[Try it]:
Print exactly the lines below between the line holding "In11TiW12O48 in Cmmm, No." and the line holding "MnFeAl4 in P4/mmm, No.", inclusive, and nothing more.

[Stored entries]:

------------------------------------------------------------

FeSn4 in Cmme, No. 67; r2SCAN; formation energy: 0.24 eV/atom
Hf2SiAsTe2 in P-4m2, No. 115; r2SCAN+D4; G-modulus: 33 GPa; Young modulus: 80 GPa
yttrium vanadate in I41/amd, No. 141; HSE06; static εr: 11.5 [observed: static permittivity = 9.9 (polycrystal, microwave dielectric measurement)]
TaGe2 in P6222, (0001) surface; r2SCAN; specific surface energy: 1.85 J m⁻²
Mn6Co5Ga in P3m1, (11-21) surface; r2SCAN; specific surface energy: 2.22 J m⁻²
InAlO3 in P63/mmc, No. 194; HSE06; calculated Eg: 4.06 eV
MgNiMnO4 in P4122, No. 91; r2SCAN+U; magnetic moment: 0.14 Bohr magnetons per atom
CeIn2Bi in P4/mmm, (212) surface; r2SCAN; specific surface energy: 0.62 J m⁻²
In11TiW12O48 in Cmmm, No. 65; HSE06; calculated Eg: 1.43 eV
MnFeAl4 in P4/mmm, No. 123; r2SCAN; current spin polarization (I_maj − I_min)/(I_maj + I_min): 0.00 %; minimum plasma frequency over all directions: 0.50 eV; largest principal value of the plasma frequency tensor: 3.12 eV; resistivity–mean free path product: 32.1 10⁻¹⁶ Ω m²; ρλ along the best axis: 21.8 10⁻¹⁶ Ω m²; highest ρλ among the transport axes: 580.4 10⁻¹⁶ Ω m²
La8Ir24Ga15As in Cmm2, (111) surface; r2SCAN; specific surface energy: 1.68 J m⁻²
Tm3AsS2 in Immm; r2SCAN; bulk modulus K: 101 GPa
LaAl12 in I4/mmm, (101) surface; r2SCAN; specific surface energy: 0.94 J m⁻²
AgRhS2 in R3m, No. 160; r2SCAN; G-modulus: 28 GPa; Young modulus: 77 GPa
A15 Ti3Ir, (111) facet; RPBE; *OH adsorption energy ΔE from RPBE: -2.36 eV; energy of chlorine adsorption with the revised Perdew–Burke–Ernzerhof (RPBE) functional: -2.86 eV; RPBE adsorption energy of Cl relative to that of OH: -0.50 eV
Be31FeO32 in Fmm2; a learned potential, harmonic, on a structure that the potential relaxed and DFT didn't; lowest zone-center optical phonon frequency (MLIP, imaginary shown as negative): 121 cm⁻¹; highest Γ-point phonon frequency without LO-TO splitting (machine-learning potential): 1054 cm⁻¹; phonon ω_min over cell-doubling q (ML potential, < 0 if imaginary): 105 cm⁻¹; imaginary soft-mode frequency from an ML potential (most negative value, 0 if none): 0 cm⁻¹; highest phonon frequency from a machine-learned interatomic potential: 1141 cm⁻¹; ⟨ωph⟩ (ML potential): 619 cm⁻¹
AgZn2AlSe4 in I-4, No. 82; r2SCAN+rVV10; formation energy: -0.75 eV/atom
CuSbS in Pnma, neutral Sb vacancy; r2SCAN+rVV10; M_tot(with vacancy) − M_tot(pristine): 0.00 Bohr magnetons
Ag2GeS3 in Cmc21, No. 36; r2SCAN; density: 4.75 g/cm^3; energy relative to competing phases: 5 meV atom⁻¹; cohesive energy of the solid: 3.36 eV/atom [observed: density = 4.82 g/cm³ (orthorhombic, experimental)]
Zr32C31 in Pm-3m, No. 221; r2SCAN; calculated Eg: 0.00 eV
Ti2MoSi6 in C222, No. 21; r2SCAN; formation energy: -0.51 eV/atom
ZrTa3C4 in I4/mmm, (100) surface; the study of adsorption in BEEF-vdW (on RPBE's structures); Bayesian error estimate σ for the adsorption energy of hydrogen (BEEF-vdW): 0.21 eV
Cu2SiTeS2 in Imm2, No. 44; HSE06; calculated Eg: 1.54 eV
In2SbP in P-4m2; r2SCAN+rVV10; elongation of the Wulff shape: 1; Wulff shape flatness: 1.01; proportion of the equilibrium particle surface occupied by the dominant facet type: 65 %; weighted surface energy γ̄ (Wulff shape): 0.62 J m⁻²; E_f of a 5 nm nanoparticle: -0.075 eV/atom; equilibrium crystal shape (ECS) sphericity Ψ: 0.92
Ag8Cd16AuAl7O32 in C2, No. 5; r2SCAN; formation energy: -1.47 eV/atom
AgAuZn2 in Fm-3m, (221) surface; r2SCAN; electron work function: 4.28 eV
Ti2TcCo in Fm-3m, (210) surface; r2SCAN; electron work function: 3.96 eV
Ta3W2Mo4 in P-3m1, No. 164; r2SCAN+rVV10; surface energy for the energetically favored orientation and termination: 3.37 J m⁻²; Φ (lowest-energy face, lowest-energy termination): 4.79 eV
Y3Mg2Os in Cmmm, No. 65; r2SCAN; cell volume per atom: 24.9 Å3/atom
V7In in I4/mmm, No. 139; r2SCAN; elongation of the Wulff shape: 1; Wulff shape flatness: 1.11; proportion of the equilibrium particle surface occupied by the dominant facet type: 20 %; weighted surface energy γ̄ (Wulff shape): 2.13 J m⁻²; E_f of a 5 nm nanoparticle: 0.235 eV/atom; equilibrium crystal shape (ECS) sphericity Ψ: 0.95
BaZn2O3 in Immm; a fit to the RPA's screening (on r2SCAN's bands); screening wave vector: 1.43 Å⁻¹
Zr5Sb3O in P63/mcm, No. 193, (11-22) facet; r2SCAN; specific surface energy: 0.96 J m⁻²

------------------------------------------------------------

[Exercise response]:
In11TiW12O48 in Cmmm, No. 65; HSE06; calculated Eg: 1.43 eV
MnFeAl4 in P4/mmm, No. 123; r2SCAN; current spin polarization (I_maj − I_min)/(I_maj + I_min): 0.00 %; minimum plasma frequency over all directions: 0.50 eV; largest principal value of the plasma frequency tensor: 3.12 eV; resistivity–mean free path product: 32.1 10⁻¹⁶ Ω m²; ρλ along the best axis: 21.8 10⁻¹⁶ Ω m²; highest ρλ among the transport axes: 580.4 10⁻¹⁶ Ω m²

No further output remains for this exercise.